> Exercise description
Please copy the leading lines of the entries below exactly, concluding with the line in which "The geometry is from PBEsol" occurs.

> Listed records

Hexagonal U2NiAgSn2 from first principles

U2NiAgSn2 was modelled from U2NiZnSn2 (P-6m2; itself made from UCuSn by substitution) by replacing Zn by Ag.

The geometry is from PBEsol (our DFT code, 420 eV cutoff) under symmetry constraints. Single-point runs followed with the hybrid HSE06 (our DFT code).

Computing times, on virtual CPUs of a shared AMD EPYC server
Method | k-points | One run
PBEsol (our DFT code) | 9×9×6 | 2.5 min on 1 CPU
r2SCAN+SOC (VASP) | 9×9×6 | not given
r2SCAN (VASP) | 9×9×6 | not given
HSE06 (our DFT code) | 7×7×5 | 3.5 min on 16 CPUs
One run is the wall time to compute the 6-atom cell from scratch, at fixed geometry with those k-points, plus any analysis of its bands, orbitals and charges, which differs between methods.

In compounds of U, Np and Pu the orbital moment opposes the spin and is usually the larger, so a spin moment doesn't compare with a measured moment. Several 5f metals to which DFT gives moments, such as δ-Pu and UAl2, really have no magnetic order. Spin-orbit coupling is strong in a 5f shell, and a method leaves it out unless its name or settings say otherwise. Spin-orbit coupling splits 5f bands by about 1 eV, so the gaps, masses and densities of states of a method without it are rough. PBEsol: Without a Hubbard U, the 5f levels lie too near the Fermi level, and PBEsol's volumes for magnetic 5f compounds are typically 4 to 5% below the measured ones. HSE06: A partly filled 5f shell can settle in one of several states, which need not be the lowest, nor the same in every cell. HSE06 tends to make a metal's bands too wide and its moments too large, so a GGA is often nearer to measurement. The density of states is a broadened average over interpolated bands, and can be 20% or more from the value at the Fermi level itself. Bulk U2NiAgSn2 was computed with parallel spins. At its relaxed geometry under PBEsol, the lower of two antiparallel starts ends within 15 meV per magnetic atom, so the true order is left open.

data_U2NiAgSn2
_symmetry_space_group_name_H-M 'P-6m2'
_symmetry_Int_Tables_number 187
_cell_length_a 4.866
_cell_length_b 4.866
_cell_length_c 5.785
_cell_angle_alpha 90
_cell_angle_beta 90
_cell_angle_gamma 120
loop_
_atom_site_label
_atom_site_fract_x
_atom_site_fract_y
_atom_site_fract_z
Ni1 0.3333 0.6667 0.5
Ag1 0.6667 0.3333 0
Sn1 0.6667 0.3333 0.5
Sn2 0.3333 0.6667 0
U1 0 0 0.2762

Property | PBEsol | HSE06
Formation energy (eV/atom) | −0.045 | n/a
Spin moment per atom (μB) | 0.86 | 0.90
Volume per atom (Å³) | 19.77 | n/a
Density of states at E_F (states/eV per atom) | 1.51 | 0.43

It has no band gap in PBEsol, and the states at the Fermi level are mainly U f. It has none in HSE06 either. SOGGA11 in the program VASP disagrees on the spin moment per atom, giving 0.00 μB. r2SCAN in the program VASP disagrees on the formation energy, giving −0.178 eV/atom.

At 0 K, the machine-learned potential PET-OMat-S finds no imaginary vibration in a supercell of 48 atoms.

PdPbZn2 (P4/mmm)

PdPbZn2 was built from PdCdZn2 (P4/mmm; itself made from CuZn by substitution) by replacing Cd by Pb.

PBEsol: plane-wave DFT (VASP), gave the structure
MACE-MPA-0: machine-learned potential, relaxed for itself

Computing times, on virtual CPUs of a shared server
Method | k-points | One run
PBEsol (VASP) | 13×13×7 | not given
r2SCAN (GPAW) | 13×13×7 | 17 min on 4 CPUs
MACE-MPA-0 | n/a | 1.1 s on 1 CPU
One run is the wall time to compute the 4-atom cell from scratch, at fixed geometry with those k-points, plus any analysis of its bands, orbitals and charges, which differs between methods.

A machine-learned potential finds that this structure, once disturbed, distorts and gains at least 49 meV per atom. The density of states is a broadened average over interpolated bands, and can be 20% or more from the value at the Fermi level itself. The Fermi velocity is from interpolated bands, which at times puts it 10 to 20% too low.

Property | Method and value
Formation energy (eV/atom) | PBEsol gives −0.125, MACE-MPA-0 gives −0.148
Volume per atom (Å³) | PBEsol gives 18.01, MACE-MPA-0 gives 19.30
Bulk modulus (GPa) | MACE-MPA-0 gives 57
Density of states at E_F (states/eV per atom) | PBEsol gives 0.39
Mean Fermi velocity (10⁵ m/s) | PBEsol gives 8.1

It has no band gap in PBEsol.

At 0 K, MACE-MPA-0 finds it unstable, with imaginary vibration in a supercell of 64 atoms (down to 48i cm⁻¹).

data_PdPbZn2
_symmetry_space_group_name_H-M 'P4/mmm'
_symmetry_Int_Tables_number 123
_cell_length_a 3.236
_cell_length_b 3.236
_cell_length_c 6.88
_cell_angle_alpha 90
_cell_angle_beta 90
_cell_angle_gamma 90
loop_
_atom_site_label
_atom_site_fract_x
_atom_site_fract_y
_atom_site_fract_z
Zn1 0.5 0.5 0.3111
Pd1 0 0 0.5
Pb1 0 0 0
Crystal record: BaVCrO4 (Pmmn)

The starting structure is that of SrCr2O4 (Pmmn), with the Cr on one of its sites replaced by V, and Sr replaced by Ba.

VASP relaxed the atoms and the lattice in PBE+U, with PBE PAW potentials (O, V_pv, Cr_pv, Ba_sv_GW), a 520 eV cutoff, Gaussian smearing of 0.05 eV, U = 3.25 eV on V d, U = 3.7 eV on Cr d and 4×2×4 k-points along the computed cell's own vectors. r2SCAN was run once at that geometry, with no U, from the same starting spins. Its potential for Cr has the 3p shell in the core. The spins are collinear and spin–orbit coupling is left out, so no moment has an orbital part. An atom's moment is the part within a sphere round it, so the atoms' moments needn't add up to the cell's. In a test, such moments on V to Ni lay typically 0.2 to 0.4 μB from measured ordered moments. In a test, a search of spin orders like the one below ended with antiparallel spins for three in four known antiferromagnets, and with parallel ones for seven in eight ferromagnets.

Computing times, on virtual CPUs of a shared Intel Xeon server
Method | k-points | Work | Runs | Total CPU time
PBE+U (VASP) | 4×2×4 | 1 cell of 28 atoms, relaxed | 7 | 28 h
r2SCAN (VASP) | 4×2×4 | 1 cell of 28 atoms, fixed geometry | 1 | 2.9 h
A total includes any relaxation, mostly from another method's geometry, and further runs for band edges, spin states, other properties or references, whose cells and meshes can differ.

The PBE+U formation energy is against the pure elements, each relaxed by the same method but with no U on V or Cr. It includes the fitted corrections of Wang et al. (2021) that the Materials Project uses: −0.687 eV for each O, −1.700 eV for each V and −1.999 eV for each Cr. In a test on known compounds, such values lay typically 0.05 eV per atom from measured enthalpies, and over 0.18 in one case of ten. It doesn't show whether the crystal is stable against other compounds.

The crystal is orthorhombic (Pmmn). Its 28-atom cell in fractional coordinates:
a, b, c = 6.069, 12.379, 5.302 Å; α, β, γ = 90°, 90°, 90°
O 0.5 0.1613 0.3331
O 0.5 0.8387 0.3331
O 0 0.3387 0.6669
O 0 0.6613 0.6669
O 0.5 0.3294 0.6693
O 0.5 0.6706 0.6693
O 0 0.1706 0.3307
O 0 0.8294 0.3307
O 0.2532 0.3399 0.1572
O 0.7468 0.6601 0.1572
O 0.7532 0.1601 0.8428
O 0.2468 0.8399 0.8428
O 0.2468 0.1601 0.8428
O 0.7532 0.8399 0.8428
O 0.7468 0.3399 0.1572
O 0.2532 0.6601 0.1572
V 0.25 0.25 0.5
V 0.75 0.25 0.5
V 0.75 0.75 0.5
V 0.25 0.75 0.5
Cr 0.5 0.7562 0.0057
Cr 0 0.7438 0.9943
Cr 0.5 0.2438 0.0057
Cr 0 0.2562 0.9943
Ba 0 0.5 0.3554
Ba 0.5 0 0.6446
Ba 0 0 0.061
Ba 0.5 0.5 0.939

Spin moments in μB, in the same order of atoms:
PBE+U: 0.00 0.00 0.00 0.00 −0.01 0.01 −0.01 0.01 0.02 −0.02 0.02 −0.02 0.02 −0.02 0.02 −0.02 1.86 1.86 −1.86 −1.86 2.92 2.92 −2.92 −2.92 0.00 0.00 0.00 0.00
r2SCAN: −0.01 0.01 −0.01 0.01 −0.02 0.02 −0.02 0.02 0.01 −0.01 0.01 −0.01 0.01 −0.01 0.01 −0.01 1.79 1.79 −1.79 −1.79 2.83 2.83 −2.83 −2.83 0.00 0.00 0.00 0.00

Net spin moment of the 28-atom cell: PBE+U gives 0.00 μB, r2SCAN gives 0.00 μB
Formation energy: PBE+U gives −2.683 eV/atom
Volume: PBE+U gives 14.23 Å³ per atom

In PBE+U the state given has antiparallel spins that cancel, and a gap at the computed k-points. Its spins started with sizes of 3 μB on V and 4 μB on Cr. The crystal was first relaxed from a start with parallel spins, and two other patterns of signs were then tried at that geometry. The lower lay 8 meV per atom of Cr or V below the first state, so it was relaxed in its turn and is the one given. The first had parallel spins, with a net moment of 20.00 μB for this cell. So small a difference leaves the true order open. The relaxation kept the symmetry of the atoms and their starting spins. Any distortions of under 0.02 Å were then averaged out.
Crystal record: LaAlSeS (Pm)

This crystal was built from LaAlSe2 (Pm) by replacing 50% of the Se by S in an ordered pattern.

How was it computed?
Our DFT code relaxed the cell in HSE06, with our DFT code's soft PAW datasets, plane waves to 420 eV, Gaussian smearing of 0.02 eV. A copy was also relaxed with r2SCAN (our DFT code), the machine-learned potential PET-OMAD-S and rSCAN (GPAW).

Computing times, on virtual CPUs of a shared AMD EPYC server
Method | k-points | One run
HSE06 (our DFT code) | 8×7×6 | 2 min on 2 CPUs
r2SCAN (our DFT code) | 8×7×6 | 60 s on 1 CPU
rSCAN (GPAW) | 8×7×6 | not given
TASK (GPAW) | 8×7×6 | not given
HISS (our DFT code) | 4×4×3 | 36 s on 1 CPU
PET-OMAD-S | n/a | under 1 s on 1 CPU
One run is the wall time to compute the 4-atom cell from scratch, at fixed geometry with those k-points, plus any analysis of its bands, orbitals and charges, which differs between methods. Semilocal runs correct the energies, forces and stresses of HISS (our DFT code) for a coarse k-mesh, and a single run's time leaves them out.

The formation energy's elemental references include the S8 molecule.

Where are the atoms?
Monoclinic, Pm (No. 6), with a = 4.230 Å, b = 4.097 Å, c = 5.773 Å, β = 109.2°
Al 1b (0.614, 1/2, 0.578)
S 1a (0.306, 0, 0.579)
Se 1b (0.574, 1/2, 0.148)
La 1a (0.008, 0, 0.993)

What is known of its stability?
At 0 K, HSE06 finds no imaginary vibration at the zone centre.

What does the calculation predict?
Band gap (eV): HSE06 gives 0.73, r2SCAN gives 0.53, rSCAN gives 0.51
Formation energy (eV/atom): HSE06 gives −1.590, r2SCAN gives −1.629, PET-OMAD-S gives −1.401, rSCAN gives −1.630
Volume per atom (Å³): HSE06 gives 23.62, r2SCAN gives 23.91, PET-OMAD-S gives 23.17, rSCAN gives 23.82
Bulk modulus (GPa): PET-OMAD-S gives 60
Harmonic-mean electron mass (m_e): r2SCAN gives 0.459
Harmonic-mean hole mass (m_e): r2SCAN gives 0.36
Shear modulus (GPa): PET-OMAD-S gives 30

In HSE06 the gap is indirect. Local-orbital LDA in the program CP2K disagrees on the band gap, giving 0.14 eV. LDA in the program GPAW disagrees on the band gap, giving 0.15 eV.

BaTaRhO6 (P312)

The starting structure is a calculated one from the Alexandria database (agm005094213).

PBEsol: plane-wave DFT (VASP), gave the structure
MACE-MPA-0: machine-learned potential, relaxed for itself
SCAN+rVV10: meta-GGA DFT (VASP), relaxed for itself

Computing times, on virtual CPUs of a shared Intel Xeon server
Method | k-points | One run
PBEsol (VASP) | 7×7×5 | not given
r2SCAN (VASP) | 7×7×5 | not given
SCAN+rVV10 (VASP) | 7×7×5 | not given
SCAN0 (VASP) | 4×4×3 | not given
HSE06 (VASP) | 4×4×3 | not given
MACE-MPA-0 | n/a | under 1 s on 1 CPU
PBEsol+DMFT (w2dynamics) | 8×8×6 | 17 min on 8 CPUs
One run is the wall time to compute the 9-atom cell from scratch, at fixed geometry with those k-points, plus any analysis of its bands, orbitals and charges, which differs between methods. DMFT's k-points and times are for primitive cells, which can have fewer atoms, and one run covers its bands and all the iterations of its loop.

PBEsol often misses the gap of magnetic compounds like this one. SCAN+rVV10 is the meta-GGA SCAN with nonlocal correlation for dispersion forces. The spins were started parallel, and another order may lie lower.

{"space_group": "P312 (No. 149)", "abc_angstrom": [5.26, 5.26, 5.689], "angles": [90, 90, 120], "sites": [["O", "6l", 0.005, 0.3839, 0.3077], ["Rh", "1d", 0.3333, 0.6667, 0.5], ["Ba", "1a", 0, 0, 0], ["Ta", "1f", 0.6667, 0.3333, 0.5]]}

Ba has 6 O at 2.66 Å; Ta has 6 O at 1.99 Å; Rh has 6 O at 1.96 Å.

At 0 K, PBEsol finds no imaginary vibration at the zone centre.

Property | Method and value
Formation energy (eV/atom) | PBEsol gives −2.117, SCAN+rVV10 gives −2.301
Spin moment per atom (μB) | PBEsol gives 0.22, SCAN+rVV10 gives 0.22
Volume per atom (Å³) | PBEsol gives 15.15, MACE-MPA-0 gives 15.98, SCAN+rVV10 gives 15.16
Bulk modulus (GPa) | PBEsol gives 95, MACE-MPA-0 gives 79
Shear modulus (GPa) | PBEsol gives 35, MACE-MPA-0 gives 31
Debye temperature from elasticity (K) | PBEsol gives 316, MACE-MPA-0 gives 301
Highest TO phonon at Γ (cm⁻¹) | PBEsol gives 711, MACE-MPA-0 gives 674

It has no band gap in PBEsol. Dynamical mean-field theory (PBEsol+DMFT in w2dynamics; U = 4.5 eV and J = 0.67 eV on Rh d; a static U of 8 eV on O p) describes the paramagnet at 600 K. Such results depend on U and J, and some true Mott insulators stay metals. The paramagnet is a bad metal, in which d electrons of Rh scatter too strongly to form quasiparticles, so it has no mass enhancement. It has unscreened d moments of up to 1.4 μB.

Monoclinic KRbAg2ZrTe4 from first principles

This crystal was modelled from Rb2Li2ZrTe4 (C222; itself a constructed crystal) by replacing 50% of the Rb by K in an ordered pattern, then replacing Li by Ag.

The geometry is from HSE06 (our DFT code, 420 eV cutoff) under symmetry constraints. Single-point runs followed with revTPSS (VASP). Values from r2SCAN (our DFT code) and the machine-learned potential SevenNet-l3i5 follow a separate relaxation.

Computing times, on virtual CPUs of a shared AMD EPYC server
Method | k-points | One run
HSE06 (our DFT code) | 3×3×3 | 93 s on 2 CPUs
r2SCAN (our DFT code) | 4×4×4 | 2.3 min on 1 CPU
revTPSS (VASP) | 4×4×4 | not given
DD-RSH-CAM (VASP) | 2×2×2 | not given
SevenNet-l3i5 | n/a | under 1 s on 1 CPU
One run is the wall time to compute the 9-atom cell from scratch, at fixed geometry with those k-points, plus any analysis of its bands, orbitals and charges, which differs between methods. One run of DD-RSH-CAM (VASP) leaves out the run for its permittivity. Semilocal runs correct the energies, forces and stresses of HSE06 (our DFT code) for a coarse k-mesh, and a single run's time leaves them out.

Spin-orbit coupling is left out of the properties listed below, though the crystal holds Te. The HSE06 k-mesh is coarse, which can put its gap about 0.05 eV off.

{"space_group": "P2 (No. 3)", "abc_angstrom": [6.559, 6.543, 8.059], "angles": [90, 112.57, 90], "sites": [["Ag", "1a", 0, 0.9993, 0], ["Ag", "1c", 0.5, 0.4987, 0], ["K", "1d", 0.5, 0.7565, 0.5], ["Rb", "1b", 0, 0.2558, 0.5], ["Zr", "1c", 0.5, 0.9977, 0], ["Te", "2e", 0.3658, 0.2368, 0.2199], ["Te", "2e", 0.1571, 0.7592, 0.7804]]}

Band gap (eV): HSE06 gives 2.03, r2SCAN gives 1.62, revTPSS gives 1.47
Formation energy (eV/atom): HSE06 gives −0.907, r2SCAN gives −0.912, SevenNet-l3i5 gives −0.792
Volume per atom (Å³): HSE06 gives 35.48, r2SCAN gives 34.97, SevenNet-l3i5 gives 36.22
Bulk modulus (GPa): SevenNet-l3i5 gives 15
Harmonic-mean electron mass (m_e): r2SCAN gives 0.638
Harmonic-mean hole mass (m_e): r2SCAN gives 0.69
Shear modulus (GPa): SevenNet-l3i5 gives 5

In HSE06 the gap is indirect.

At 0 K, HSE06 finds no imaginary vibration at the zone centre.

Trigonal Cd4SnSe2Te3 from first principles

This crystal was built from Pb4SnSe2Te3 (R3m; itself made from Pb4SnTe5 by substitution) by replacing Pb by Cd.

The geometry is from r2SCAN (VASP, 500 eV cutoff) under symmetry constraints. Values from PBEsol (VASP) and the machine-learned potential PET-OMAD-S follow a separate relaxation.

Computing times, on virtual CPUs of a shared AMD EPYC server
Method | k-points | One run
r2SCAN (VASP) | 8×8×8 | 4.3 min on 6 CPUs
PBEsol (VASP) | 8×8×8 | 2.6 min on 4 CPUs
HSE06 (VASP) | 4×4×4 | 27 min on 16 CPUs
PET-OMAD-S | n/a | under 1 s on 1 CPU
One run is the wall time to compute the 10-atom cell from scratch, at fixed geometry with those k-points, plus any analysis of its bands, orbitals and charges, which differs between methods.

A machine-learned potential finds that this structure, once disturbed, distorts and gains at least 45 meV per atom. The density of states is a broadened average over interpolated bands, and can be 20% or more from the value at the Fermi level itself.

The crystal is trigonal (R3m). Its primitive cell in POSCAR format:
Cd4SnSe2Te3
1.0
-4.2254 0 0
2.1127 -3.6593 0
2.1127 1.2198 17.2908
Se Sn Te Cd
2 1 3 4
Direct
0.005 0.5025 0.5076
0.7944 0.8972 0.6916
0.9968 0.9984 0.9953
0.4037 0.7019 0.1056
0.2075 0.1037 0.3112
0.5902 0.2951 0.8853
0.1847 0.5924 0.7771
0.3976 0.1988 0.5964
0.6112 0.8056 0.4168
0.8088 0.4044 0.2131

At 0 K, PET-OMAD-S finds no imaginary vibration in a supercell of 40 atoms.

Property | Method and value
Formation energy (eV/atom) | r2SCAN gives −0.458, PBEsol gives −0.348, PET-OMAD-S gives −0.340
Volume per atom (Å³) | r2SCAN gives 26.74, PBEsol gives 25.78, PET-OMAD-S gives 25.71
Bulk modulus (GPa) | PET-OMAD-S gives 55
Density of states at E_F (states/eV per atom) | r2SCAN gives 0.13, PBEsol gives 0.15

It has no band gap in r2SCAN, and the states at the Fermi level are mainly Te p and Cd s.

Computed properties of BeNiO2 (P3m1)

BeNiO2 was built from BeZnO2 (P3m1; itself made from BeO by substitution) by replacing Zn by Ni.

Method
Structure relaxed by PBE in the program Quantum ESPRESSO. Also run on that structure: r2SCAN (VASP). Relaxed separately: the machine-learned potential SevenNet-0.

Computing times, on virtual CPUs of a shared server
Method | k-points | One run
PBE (Quantum ESPRESSO) | 16×16×8 | 3.1 min on 2 CPUs
r2SCAN (VASP) | 16×16×8 | not given
SevenNet-0 | n/a | under 1 s on 1 CPU
One run is the wall time to compute the 4-atom cell from scratch, at fixed geometry with those k-points, plus any analysis of its bands, orbitals and charges, which differs between methods.

A machine-learned potential finds that this structure, once disturbed, distorts and gains at least 12 meV per atom. The density of states is a broadened average over interpolated bands, and can be 20% or more from the value at the Fermi level itself. The Fermi velocity is from interpolated bands, which at times puts it 10 to 20% too low. Bulk BeNiO2 was computed with parallel spins. At its relaxed geometry under PBE, the lower of two antiparallel starts ends within 15 meV per magnetic atom, so the true order is left open.

Structure
{"space_group": "P3m1 (No. 156)", "abc_angstrom": [2.792, 2.792, 5.179], "angles": [90, 90, 120], "sites": [["Be", "1b", 0.3333, 0.6667, 0.4968], ["O", "1c", 0.6667, 0.3333, 0.5939], ["O", "1b", 0.3333, 0.6667, 0.1803], ["Ni", "1c", 0.6667, 0.3333, 0.974]]}

Properties
Property | Method and value
Band gap (eV) | PBE gives 0.00, r2SCAN gives 0.67
Formation energy (eV/atom) | PBE gives −1.569
Spin moment per atom (μB) | PBE gives 0.50, r2SCAN gives 0.50
Volume per atom (Å³) | PBE gives 8.74, SevenNet-0 gives 9.24
Density of states at E_F (states/eV per atom) | PBE gives 0.21
Mean Fermi velocity (10⁵ m/s) | PBE gives 1.2

It has no band gap in PBE, and the states at the Fermi level are mainly Ni d.

Stability
At 0 K, SevenNet-0 finds it unstable against strain.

> The completed task
Hexagonal U2NiAgSn2 from first principles

U2NiAgSn2 was modelled from U2NiZnSn2 (P-6m2; itself made from UCuSn by substitution) by replacing Zn by Ag.

The geometry is from PBEsol (our DFT code, 420 eV cutoff) under symmetry constraints. Single-point runs followed with the hybrid HSE06 (our DFT code).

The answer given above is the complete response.